- WHAT IS BEING ASKED: Your task is to print every entry below exactly as given.

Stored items
^^^^^^^^

{"formula": "AlNi3 (Pm-3m)", "source": "experimental", "bulk modulus [GPa]": 171}
{"formula": "Ca0.983Sr0.017CO3 (Pnma)", "source": "experimental", "bulk modulus [GPa]": 68.9}
{"formula": "USiO4 (I41/amd, powder)", "source": "experimental", "bulk modulus [GPa]": 181}
{"formula": "KCaPO4 (P-3m1, powder, trigonal low-pressure phase)", "source": "experimental", "bulk modulus [GPa]": 49}
{"formula": "Zn(IO3)2 (P21, powder)", "source": "experimental", "bulk modulus [GPa]": 21.6}
{"formula": "CuGe2P3 (F-43m)", "source": "experimental", "bulk modulus [GPa]": 86.7}
{"formula": "B3Os2 (P63/mmc, powder)", "source": "experimental", "bulk modulus [GPa]": 397}
{"formula": "CeVO4 (I41/amd, powder)", "source": "experimental", "bulk modulus [GPa]": 112}
{"formula": "Mn3V2O8 (Cmce)", "source": "experimental", "bulk modulus [GPa]": 106}
{"formula": "Ca2N (R-3m, powder)", "source": "experimental", "bulk modulus [GPa]": 48.9}
{"formula": "Si(NiO2)2 (Fd-3m)", "source": "experimental", "bulk modulus [GPa]": 227}
{"formula": "HfIr3 (Pm-3m, powder)", "source": "experimental", "bulk modulus [GPa]": 279}
{"formula": "Ir0.75Ru0.25 (Fm-3m)", "source": "experimental", "bulk modulus [GPa]": 332}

^^^^^^^^

- COMPLETED EXERCISE:
{"formula": "AlNi3 (Pm-3m)", "source": "experimental", "bulk modulus [GPa]": 171}
{"formula": "Ca0.983Sr0.017CO3 (Pnma)", "source": "experimental", "bulk modulus [GPa]": 68.9}
{"formula": "USiO4 (I41/amd, powder)", "source": "experimental", "bulk modulus [GPa]": 181}
{"formula": "KCaPO4 (P-3m1, powder, trigonal low-pressure phase)", "source": "experimental", "bulk modulus [GPa]": 49}
{"formula": "Zn(IO3)2 (P21, powder)", "source": "experimental", "bulk modulus [GPa]": 21.6}
{"formula": "CuGe2P3 (F-43m)", "source": "experimental", "bulk modulus [GPa]": 86.7}
{"formula": "B3Os2 (P63/mmc, powder)", "source": "experimental", "bulk modulus [GPa]": 397}
{"formula": "CeVO4 (I41/amd, powder)", "source": "experimental", "bulk modulus [GPa]": 112}
{"formula": "Mn3V2O8 (Cmce)", "source": "experimental", "bulk modulus [GPa]": 106}
{"formula": "Ca2N (R-3m, powder)", "source": "experimental", "bulk modulus [GPa]": 48.9}
{"formula": "Si(NiO2)2 (Fd-3m)", "source": "experimental", "bulk modulus [GPa]": 227}
{"formula": "HfIr3 (Pm-3m, powder)", "source": "experimental", "bulk modulus [GPa]": 279}
{"formula": "Ir0.75Ru0.25 (Fm-3m)", "source": "experimental", "bulk modulus [GPa]": 332}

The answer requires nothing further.